WORK TO COMPLETE =
List the names of all functions defined with the keyword "def" in the thread on converting a Python int to big-endian bytes, in order of appearance.

TEXT UNDER STUDY =
══════════
Convert a Python int into a big-endian string of bytes

I have a non-negative int and I would like to efficiently convert it to a big-endian string containing the same data. For example, the int 1245427 (which is 0x1300F3) should result in a string of length 3 containing three characters whose byte values are 0x13, 0x00, and 0xf3.

My ints are on the scale of 35 (base-10) digits.

How do I do this?

You can use the struct module:

import struct
print(struct.pack('>I', your_int))

'>I' is a format string. > means big endian and I means unsigned int. Check the documentation for more format chars.

In Python 3.2+, you can use int.to_bytes:

If you don't want to specify the size

>>> n = 1245427
>>> n.to_bytes((n.bit_length() + 7) // 8, 'big') or b'\0'
b'\x13\x00\xf3'

If you don't mind specifying the size

>>> (1245427).to_bytes(3, byteorder='big')
b'\x13\x00\xf3'

This is fast and works for small and (arbitrary) large ints:

def Dump(n): 
  s = '%x' % n
  if len(s) & 1:
    s = '0' + s
  return s.decode('hex')
print repr(Dump(1245427))  #: '\x13\x00\xf3'

Probably the best way is via the built-in struct module:

>>> import struct
>>> x = 1245427
>>> struct.pack('>BH', x >> 16, x & 0xFFFF)
'\x13\x00\xf3'
>>> struct.pack('>L', x)[1:]  # could do it this way too
'\x13\x00\xf3'

Alternatively -- and I wouldn't usually recommend this, because it's mistake-prone -- you can do it "manually" by shifting and the chr() function:

>>> x = 1245427
>>> chr((x >> 16) & 0xFF) + chr((x >> 8) & 0xFF) + chr(x & 0xFF)
'\x13\x00\xf3'

Out of curiosity, why do you only want three bytes? Usually you'd pack such an integer into a full 32 bits (a C unsigned long), and use struct.pack('>L', 1245427) but skip the [1:] step?

def tost(i):
  result = []
  while i:
    result.append(chr(i&0xFF))
    i >>= 8
  result.reverse()
  return ''.join(result)

Single-source Python 2/3 compatible version based on @pts' answer:

#!/usr/bin/env python
import binascii

def int2bytes(i):
    hex_string = '%x' % i
    n = len(hex_string)
    return binascii.unhexlify(hex_string.zfill(n + (n & 1)))

print(int2bytes(1245427))
# -> b'\x13\x00\xf3'

The shortest way, I think, is the following:

import struct
val = 0x11223344
val = struct.unpack("<I", struct.pack(">I", val))[0]
print "%08x" % val

This converts an integer to a byte-swapped integer.

Using the bitstring module:

>>> bitstring.BitArray(uint=1245427, length=24).bytes
'\x13\x00\xf3'

Note though that for this method you need to specify the length in bits of the bitstring you are creating.

Internally this is pretty much the same as Alex's answer, but the module has a lot of extra functionality available if you want to do more with your data.

Very easy with pwntools , the tools created for software hacking

(Un-ironically, I stumbled across this thread and tried solutions here, until I realised there exists conversion functionality in pwntools)

import pwntools

x2 = p32(x1)
══════════
DATA BELOW =
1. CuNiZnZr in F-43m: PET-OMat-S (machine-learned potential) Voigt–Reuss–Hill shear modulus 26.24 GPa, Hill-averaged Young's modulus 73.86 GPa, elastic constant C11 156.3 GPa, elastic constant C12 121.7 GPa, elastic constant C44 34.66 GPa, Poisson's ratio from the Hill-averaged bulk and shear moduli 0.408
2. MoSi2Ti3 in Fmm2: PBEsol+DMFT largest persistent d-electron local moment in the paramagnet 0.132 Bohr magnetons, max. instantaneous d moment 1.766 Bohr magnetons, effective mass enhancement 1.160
══════════
OUTPUT BELOW =
Dump, tost, int2bytes